Friday, December 7, 2012

Creeky


I was feeling pretty punky and overwhelmed earlier today, for a host of reasons: 
  1. Mr Doll is out of town and I miss him terribly. 
  2. December just came and snuck up on me. Ordinarily I'd be long done with cards and shopping...and we haven't even taken our holiday photo yet.
  3. I'm crazy tired, all the time.
  4. I don't feel like exercising - but not exercising makes me feel worse.
I decided to make an appointment for the chiropractor today. It's been months since I visited, and I wasn't going for one particular ailment other than the fact that my whole back and neck hurt. Ordinarily, I have good mobility. Typically my back will crack if I rotate my shoulders in one direction, and my hips the other. No longer. If I bend over, I can hear popping sounds around my mid-back. My guess it's just air, like when I crack my knuckles (I know...so ladylike) - but I'm currently obsessed that it's arthritis.

Dr. John tells me that it's the combination of too much time sitting quietly at the computer (I'm looking at you, NaNoWriMo) and suddenly stopping exercise for almost month (I'm looking at you, flu and broken contact lens). 

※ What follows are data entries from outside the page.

Relaxed point defects in Ra3Ge2Si2Se (I4cm)

Each is one defect in a periodic cell, named by the atoms that it adds and removes. Nearby atoms may have rearranged, and its site needn't be the most stable one. Unless it was free, the lattice is the bulk crystal's, which may come from another functional.

One Se vacancy (Ge16Ra24Se7Si16), relaxed in r2SCAN+rVV10:
63
Lattice="-8.9848 -8.9848 0 8.9848 -8.9848 0 0 -17.9695 13.0726" pbc="T T T"
Se -4.492 -13.477 0.001
Se 4.492 -13.477 0.001
Se 0 -8.985 0.002
Ge 3.547 -17.048 2.419
Ge -0.921 -14.422 2.419
Ge 0.932 -12.555 2.426
Ge -8.063 -12.532 2.419
Ge -3.57 -9.916 2.426
Ge 5.437 -9.906 2.419
Ge 3.57 -8.053 2.426
Ge -0.932 -5.414 2.426
Ra 0 -17.97 3.247
Ra -4.492 -13.477 3.269
Ra 4.492 -13.477 3.269
Ra 0 -8.985 3.268
Si -0.867 -21.588 4.1
Si 3.619 -18.837 4.1
Si -3.619 -17.102 4.1
Si 5.35 -17.101 4.096
Si 0.867 -14.351 4.1
Si -8.116 -14.334 4.096
Si -0.869 -12.62 4.096
Si 3.635 -9.853 4.096
Se 0 -26.954 6.539
Ra -1.601 -24.061 6.507
Se -4.492 -22.462 6.538
Se 4.492 -22.462 6.538
Ra 1.603 -20.858 6.506
Ra -2.889 -19.573 6.506
Ra 6.092 -19.571 6.507
Se 0 -17.97 6.536
Ra -6.092 -16.368 6.507
Ra 2.889 -16.366 6.506
Ra -1.603 -15.081 6.506
Ra 1.601 -11.878 6.507
Ge -3.575 -26.024 8.979
Ge 0.93 -23.379 8.979
Ge -0.93 -21.525 8.973
Ge 8.055 -21.545 8.979
Ge -5.41 -18.9 8.979
Ge 3.556 -18.899 8.973
Ge -3.556 -17.04 8.973
Ge 0.93 -14.414 8.973
Ra 0 -26.954 9.81
Ra -4.492 -22.462 9.809
Ra 4.492 -22.462 9.809
Ra 0 -17.97 9.828
Si 0.87 -30.59 10.65
Si -3.636 -27.824 10.65
Si -5.377 -26.095 10.654
Si 3.636 -26.085 10.65
Si -0.87 -23.318 10.65
Si 8.125 -23.347 10.654
Si 0.86 -21.577 10.654
Si -3.607 -18.829 10.654
Ra 1.594 -33.062 13.044
Ra -1.609 -29.84 13.042
Ra 2.886 -28.563 13.042
Ra -6.108 -28.548 13.044
Ra 6.108 -25.361 13.044
Ra -2.886 -25.346 13.042
Ra 1.609 -24.069 13.042
Ra -1.594 -20.846 13.044
Relaxed structures: Cd in Pt

A learned potential found and relaxed each structure, and DFT relaxed its atoms further wherever its forces called for that.

A periodic bicrystal of Pt with high-angle grain boundaries, with one Cd atom (CdPt99), relaxed in r2SCAN:
100
Lattice="8.3576 -2.7859 0 2.7859 8.3576 0 0 0 20.2547" pbc="T T T"
Pt 8.354 -2.742 0.007
Pt 2.758 0.04 0.003
Pt 8.368 0.024 0.01
Pt 5.559 0.062 0.01
Pt 2.805 2.843 0.009
Pt 5.565 2.822 0.011
Pt 8.328 2.815 0.011
Pt 2.77 5.632 0.011
Pt 5.57 5.591 0.008
Pt 8.366 5.624 0.012
Pt 4.147 -1.327 1.895
Pt 9.744 1.438 1.924
Pt 7.027 -1.338 1.975
Pt 1.4 1.399 1.987
Pt 6.912 1.437 1.999
Pt 4.177 1.498 1.997
Pt 4.218 4.225 1.999
Pt 6.937 4.158 1.987
Pt 9.744 4.267 1.968
Pt 4.123 7.011 1.989
Pt 8.313 5.628 3.792
Pt 5.572 -0.026 3.881
Pt 2.829 0.06 3.893
Pt 8.347 0.114 3.911
Pt 2.724 2.83 3.91
Pt 8.405 2.872 3.911
Pt 2.782 5.583 3.887
Pt 5.553 5.661 3.897
Pt 8.368 -2.717 4.209
Pt 5.567 2.784 4.256
Pt 4.147 -1.378 5.885
Pt 1.426 4.268 5.908
Cd 9.226 5.211 6.189
Pt 3.213 6.467 6.249
Pt 8.082 -0.84 6.278
Pt 1.915 0.356 6.269
Pt 5.867 0.802 6.277
Pt 3.671 2.473 6.27
Pt 7.438 3.001 6.295
Pt 5.317 4.672 6.262
Pt 9.467 3.286 8.139
Pt 6.096 -1.128 8.155
Pt 0.031 -0.005 8.238
Pt 3.887 0.503 8.183
Pt 7.842 1.063 8.194
Pt 1.725 2.272 8.183
Pt 3.321 4.49 8.159
Pt 7.278 5.029 8.169
Pt 5.081 6.646 8.178
Pt 5.57 2.772 8.26
Pt 8.111 -0.843 10.145
Pt 7.545 3.036 10.141
Pt 9.198 5.294 10.122
Pt 3.052 6.39 10.143
Pt 6.987 6.943 10.149
Pt 1.996 0.248 10.168
Pt 5.839 0.821 10.17
Pt 3.62 2.523 10.163
Pt 1.408 4.162 10.163
Pt 5.301 4.738 10.171
Pt 2.796 8.349 12.045
Pt 6.104 -1.098 12.126
Pt 3.89 0.504 12.14
Pt 7.85 1.078 12.124
Pt 1.712 2.259 12.139
Pt 5.578 2.795 12.064
Pt 9.445 3.303 12.122
Pt 3.295 4.488 12.147
Pt 7.287 5.052 12.124
Pt 5.068 6.648 12.133
Pt 8.046 -0.877 14.029
Pt 1.917 0.32 14.026
Pt 5.909 0.88 14.023
Pt 3.672 2.461 14.038
Pt 7.49 3.113 14.026
Pt 5.258 4.698 14.031
Pt 9.241 5.253 14.029
Pt 3.114 6.457 14.031
Pt 4.187 -1.384 14.383
Pt 1.395 4.187 14.373
Pt 8.359 -2.77 16.042
Pt 5.58 2.805 16.038
Pt 2.845 0.039 16.391
Pt 5.58 -0.032 16.389
Pt 8.345 0.083 16.386
Pt 2.727 2.807 16.389
Pt 8.421 2.824 16.389
Pt 2.792 5.538 16.39
Pt 8.302 5.59 16.39
Pt 5.559 5.657 16.386
Pt 7.014 -1.359 18.288
Pt 1.391 1.376 18.286
Pt 6.911 1.426 18.286
Pt 4.18 1.484 18.286
Pt 4.229 4.215 18.287
Pt 6.958 4.159 18.286
Pt 9.744 4.266 18.291
Pt 4.12 7 18.284
Pt 4.173 -1.358 18.363
Pt 9.747 1.429 18.362
Relaxed point defects in RhInV2O8 (C2/m)

Each is one defect in a periodic cell, named by the atoms that it adds and removes. Nearby atoms may have rearranged, and its site needn't be the most stable one. Unless it was free, the lattice is the bulk crystal's, which may come from another functional.

N in place of one O atom (In6NO47Rh6V12, charge +1), loosely relaxed in r2SCAN:
72
Lattice="4.2074 -8.468 -0.0108 -8.3871 0 6.4492 -8.4425 0 -6.4061" pbc="T T T"
O -4.399 -7.126 -4.91
V -5.414 -5.649 -4.893
O -8.602 -1.339 -4.902
O -2.061 -8.464 -3.48
O -6.279 -5.646 -3.467
O -10.49 -2.818 -3.463
In -4.199 -8.466 -3.202
In -8.415 -5.639 -3.183
In -4.204 -2.848 -3.194
O -2.147 -5.634 -2.921
O -6.341 -2.82 -2.92
O -10.544 -0.006 -2.904
O -4.021 -7.13 -1.493
O -8.234 -7.003 -1.479
O 0.177 -7.003 -1.477
V -11.428 -5.647 -1.495
V -3.006 -5.649 -1.495
O -8.213 -4.317 -1.467
O -12.436 -4.161 -1.471
O -4.025 -4.172 -1.482
V -7.212 -2.824 -1.496
O -12.431 -1.485 -1.471
O -4.029 -1.488 -1.502
O -8.226 -1.346 -1.477
V -11.413 -0.008 -1.484
V -3.017 -0.009 -1.497
O -6.157 -8.466 -0.19
O -10.361 -5.64 -0.204
O -1.95 -5.648 -0.196
O -14.565 -2.823 -0.17
O -6.158 -2.828 -0.197
O -1.963 -0.013 -0.196
Rh 0.011 -5.648 0.015
Rh -12.601 -2.827 0.034
Rh -4.196 -2.822 0.013
Rh -8.402 -0.001 0.021
Rh -0.003 -0.001 -0.001
Rh -8.403 -5.701 0.067
O -2.233 -8.464 0.215
O -6.442 -5.644 0.225
O 1.974 -5.646 0.216
O -10.639 -2.838 0.228
O -2.232 -2.824 0.219
O -14.892 -0.003 0.241
V -1.186 -8.464 1.522
O -4.37 -7.126 1.518
O -0.172 -6.983 1.526
N -8.649 -6.923 1.461
V -5.371 -5.64 1.528
O -8.551 -4.29 1.531
O -0.161 -4.296 1.514
O -12.774 -4.173 1.54
O -4.365 -4.164 1.524
V -9.584 -2.827 1.532
V -1.179 -2.822 1.518
O -12.781 -1.508 1.507
O -4.373 -1.472 1.518
O -8.576 -1.346 1.527
V -13.82 -0.039 1.532
O -6.227 -5.643 2.953
O -10.461 -2.816 2.95
O -6.267 -0.003 2.953
In -4.183 -2.811 3.22
In -8.403 -0.011 3.236
In -8.384 -5.665 3.256
O -6.333 -8.456 3.51
O -2.12 -5.644 3.49
O -6.317 -2.827 3.515
O -3.992 -7.128 4.931
O -8.19 -4.313 4.943
V -7.185 -2.828 4.936
O -8.211 -1.355 4.942

N in place of one O atom (In6NO47Rh6V12, atomic moments summing to 0.8 μB), loosely relaxed in r2SCAN:
72
Lattice="4.2074 -8.468 -0.0108 -8.3871 0 6.4492 -8.4425 0 -6.4061" pbc="T T T"
O -4.411 -7.126 -4.913
V -5.425 -5.65 -4.896
O -4.402 -4.176 -4.908
O -8.618 -1.346 -4.895
O -2.083 -8.455 -3.483
O -6.293 -5.648 -3.469
O -10.504 -2.823 -3.459
In -4.207 -8.465 -3.203
In -8.428 -5.635 -3.183
In -4.214 -2.835 -3.203
O -2.161 -5.633 -2.923
O -6.347 -2.817 -2.931
O -10.553 -0.006 -2.905
O -4.039 -7.123 -1.497
O -8.243 -7.001 -1.483
O 0.164 -7.005 -1.482
V -11.44 -5.651 -1.498
V -3.023 -5.644 -1.498
O -8.234 -4.294 -1.498
O -12.453 -4.174 -1.485
O -4.043 -4.168 -1.492
V -7.223 -2.821 -1.508
O -12.445 -1.483 -1.476
O -4.041 -1.485 -1.504
O -8.238 -1.344 -1.487
V -11.427 -0.007 -1.485
V -3.027 -0.007 -1.5
O -10.383 -5.644 -0.201
O -1.967 -5.644 -0.199
O -14.585 -2.833 -0.179
O -6.175 -2.829 -0.202
O -10.378 -0.003 -0.181
O -1.979 -0.012 -0.198
Rh -0.002 -5.647 0.009
Rh -12.617 -2.833 0.03
Rh -4.21 -2.821 0.011
Rh -8.412 0 0.022
Rh -0.012 -0.007 -0.003
Rh -8.418 -5.686 0.06
O -2.239 -8.464 0.221
O -6.448 -5.643 0.234
O 1.964 -5.649 0.212
O -10.65 -2.833 0.234
O -2.243 -2.821 0.22
O -14.886 -0.013 0.23
V -1.193 -8.464 1.525
O -4.377 -7.124 1.524
O -0.179 -6.984 1.527
N -8.628 -6.944 1.474
V -5.382 -5.64 1.533
O -8.57 -4.288 1.532
O -0.17 -4.293 1.512
O -4.37 -4.165 1.524
V -9.598 -2.826 1.536
V -1.192 -2.822 1.521
O -12.779 -1.495 1.522
O -4.382 -1.472 1.522
O -8.585 -1.347 1.531
V -13.829 -0.038 1.529
O -6.233 -5.635 2.963
O -10.471 -2.819 2.96
O -6.274 -0.003 2.958
In -8.394 -5.678 3.243
In -4.195 -2.818 3.223
In -8.41 -0.011 3.236
O -6.337 -8.46 3.508
O -2.128 -5.653 3.485
O -6.329 -2.819 3.506
O -4.014 -7.127 4.923
O -8.205 -4.318 4.93
V -7.2 -2.832 4.929
O -8.227 -1.36 4.939
Relaxed structures: CdSn3O4

In CdSn3O4, every Cd atom was replaced by Mg or Zn. Each began in the structure of CdSn3O4, and the atoms and the lattice relaxed within its symmetry.

CdSn3O4 (P4mm), unstable to distortion according to a learned potential, relaxed in optB88-vdW (SIESTA):
{"group": "P4mm", "cell": {"a": 3.997, "c": 9.211}, "sites": [["Cd", "1a", 0, 0, 0.6102], ["O", "2c", 0, 0.5, 0.5091], ["O", "2c", 0, 0.5, 0.9915], ["Sn", "1a", 0, 0, 0.1219], ["Sn", "1b", 0.5, 0.5, 0.3941], ["Sn", "1b", 0.5, 0.5, 0.8725]]}

MgSn3O4 (P4mm), unstable to distortion according to a learned potential, relaxed in optB88-vdW (SIESTA):
{"group": "P4mm", "cell": {"a": 3.931, "c": 9.452}, "sites": [["Mg", "1a", 0, 0, 0.565], ["O", "2c", 0, 0.5, 0.5185], ["O", "2c", 0, 0.5, 0.9985], ["Sn", "1a", 0, 0, 0.125], ["Sn", "1b", 0.5, 0.5, 0.3992], ["Sn", "1b", 0.5, 0.5, 0.8767]]}

ZnSn3O4 (P4mm), unstable to distortion according to a learned potential, relaxed in optB88-vdW (SIESTA):
{"group": "P4mm", "cell": {"a": 3.923, "c": 9.245}, "sites": [["O", "2c", 0, 0.5, 0.5239], ["O", "2c", 0, 0.5, 0.9931], ["Sn", "1a", 0, 0, 0.1211], ["Sn", "1b", 0.5, 0.5, 0.3998], ["Sn", "1b", 0.5, 0.5, 0.8669], ["Zn", "1a", 0, 0, 0.5783]]}

ZnSn3O4 (P4mm), held on the lattice of CdSn3O4, relaxed in PBE+D3(BJ) (VASP):
{"group": "P4mm", "cell": {"a": 3.916, "c": 9.201}, "sites": [["O", "2c", 0, 0.5, 0.0008], ["O", "2c", 0, 0.5, 0.5148], ["Sn", "1a", 0, 0, 0.1272], ["Sn", "1b", 0.5, 0.5, 0.395], ["Sn", "1b", 0.5, 0.5, 0.8783], ["Zn", "1a", 0, 0, 0.5683]]}

ZnSn3O4 (P4mm), held on the lattice of CdSn3O4, relaxed in optB88-vdW (SIESTA):
{"group": "P4mm", "cell": {"a": 3.997, "c": 9.212}, "sites": [["O", "2c", 0, 0.5, 0.5255], ["O", "2c", 0, 0.5, 0.9929], ["Sn", "1a", 0, 0, 0.118], ["Sn", "1b", 0.5, 0.5, 0.4032], ["Sn", "1b", 0.5, 0.5, 0.8682], ["Zn", "1a", 0, 0, 0.5737]]}
Relaxed crystal structures

Rb2Ti(IO3)6 (R-3), relaxed in r2SCAN:
{"group": "R-3", "cell": {"a": 11.477, "c": 11.475}, "sites": [["Rb", "6c", 0, 0, 0.3314], ["Ti", "3a", 0, 0, 0], ["I", "18f", 0.0194, 0.4036, 0.776], ["O", "18f", 0.0444, 0.5735, 0.3612], ["O", "18f", 0.057, 0.1542, 0.1036], ["O", "18f", 0.0634, 0.5409, 0.1235]]}

Rb2TiO3 (C2/m), relaxed in r2SCAN:
{"group": "C2/m", "cell": {"a": 11.887, "b": 6.162, "c": 8.211, "beta": 126.04}, "sites": [["Rb", "4i", 0.559, 0, 0.3329], ["Rb", "4i", 0.8198, 0, 0.2094], ["Ti", "4i", 0.1247, 0, 0.1887], ["O", "4i", 0.2889, 0, 0.2314], ["O", "4i", 0.13, 0, 0.4073], ["O", "4g", 0, 0.213, 0]]}

Rb2TiO3 (P-1), relaxed in r2SCAN:
{"group": "P-1", "cell": {"a": 6.81, "b": 6.194, "c": 8.215, "alpha": 88.01, "beta": 119.73, "gamma": 60.29}, "sites": [["Rb", "2i", 0.1176, 0.4419, 0.3319], ["Rb", "2i", 0.6391, 0.1912, 0.2083], ["Ti", "2i", 0.2476, 0.888, 0.1886], ["O", "2i", 0.5739, 0.755, 0.2322], ["O", "2i", 0.2582, 0.8691, 0.4071], ["O", "2i", -0.0539, 0.2382, -0.0149]]}

Rb2TiO3 (C2/c), relaxed in r2SCAN:
{"group": "C2/c", "cell": {"a": 14.943, "b": 8.852, "c": 13.093, "beta": 119.34}, "sites": [["Rb", "8f", 0.1674, 0.226, 0.5534], ["Rb", "8f", 0.3868, -0.1793, 0.4694], ["Rb", "8f", 0.6647, 0.0882, 0.2946], ["Ti", "4e", 0, 0.309, 0.25], ["Ti", "8f", 0.1293, 0.9753, 0.3184], ["O", "4e", 0, 0.8775, 0.25], ["O", "8f", 0.1166, 0.187, 0.3003], ["O", "8f", 0.0179, 0.4234, 0.3699], ["O", "8f", 0.1965, 0.9429, 0.4709], ["O", "8f", 0.7939, 0.9043, 0.2389]]}

Rb2TiO3 (P-1), relaxed in r2SCAN:
{"group": "P-1", "cell": {"a": 8.736, "b": 9.283, "c": 7.108, "alpha": 72.58, "beta": 62.95, "gamma": 89.82}, "sites": [["Rb", "2i", 0.8183, 0.8824, 0.4348], ["Rb", "2i", 0.4159, 0.8607, 0.3433], ["Rb", "2i", 0.9479, 0.463, 0.3004], ["Rb", "2i", 0.4791, 0.4652, 0.2453], ["Ti", "2i", 0.1772, 0.2134, 0.0031], ["Ti", "2i", 0.7622, 0.1778, 0.0123], ["O", "2i", 0.2196, 0.0084, 0.0513], ["O", "2i", 0.9415, 0.2203, 0.0776], ["O", "2i", 0.2236, 0.3017, 0.1612], ["O", "2i", 0.3063, 0.3209, 0.7146], ["O", "2i", 0.5656, 0.1573, 0.2561], ["O", "2i", 0.7798, 0.3249, 0.7739]]}

Rb2Ti2O5 (P4/nmm), relaxed in r2SCAN:
{"group": "P4/nmm", "origin": 2, "cell": {"a": 6.876, "c": 6.261}, "sites": [["Rb", "4e", 0, 0, 0.5], ["Ti", "2a", 0.75, 0.25, 0], ["Ti", "2c", 0.25, 0.25, 0.9435], ["O", "8i", 0.25, 0.5263, 0.8434], ["O", "2c", 0.25, 0.25, 0.2178]]}

Rb2Ti2O5 (Cmce), relaxed in r2SCAN:
{"group": "Cmce", "cell": {"a": 6.025, "b": 17.161, "c": 7.495}, "sites": [["Rb", "8f", 0, 0.1765, 0.4243], ["Ti", "8f", 0, 0.0956, 0.8903], ["O", "4a", 0, 0, 0], ["O", "8e", 0.25, 0.3893, 0.25], ["O", "8f", 0, 0.1676, 0.051]]}

Rb2Ti4O9 (P63/m), relaxed in r2SCAN:
{"group": "P6_3/m", "cell": {"a": 7.219, "c": 10.581}, "sites": [["Rb", "4f", "1/3", "2/3", 0.0588], ["Ti", "2b", 0, 0, 0], ["Ti", "6h", 0.3616, 0.2398, 0.25], ["O", "6h", 0.4816, 0.065, 0.25], ["O", "12i", 0.221, 0.2202, 0.1077]]}

Rb2Ti2O5 (P-43m), relaxed in r2SCAN:
{"group": "P-43m", "cell": {"a": 7.21}, "sites": [["Rb", "4e", 0.6939, 0.6939, 0.6939], ["Ti", "4e", 0.1578, 0.1578, 0.1578], ["O", "4e", 0.2965, 0.2965, 0.2965], ["O", "6f", 0.2876, 0, 0]]}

I chatted online recently with a Twitter friend who also works at a gym and is a fitness nut, like me. She tells me to run 5 days in a row and build my mileage back up, so that in 10 days I can run 8 miles. Of course, there's also the issue of that pesky half marathon coming up in mid-January. All I know is that I need to get busy.

So I got up and got out. I ran 2.25 miles. I went out for a run today even though I didn't feel running. I felt like a marionette, and couldn't find any rhythm - but I kept telling myself that I knew it was going to be hard after not running for almost a month. 

And then treated myself to a manicure.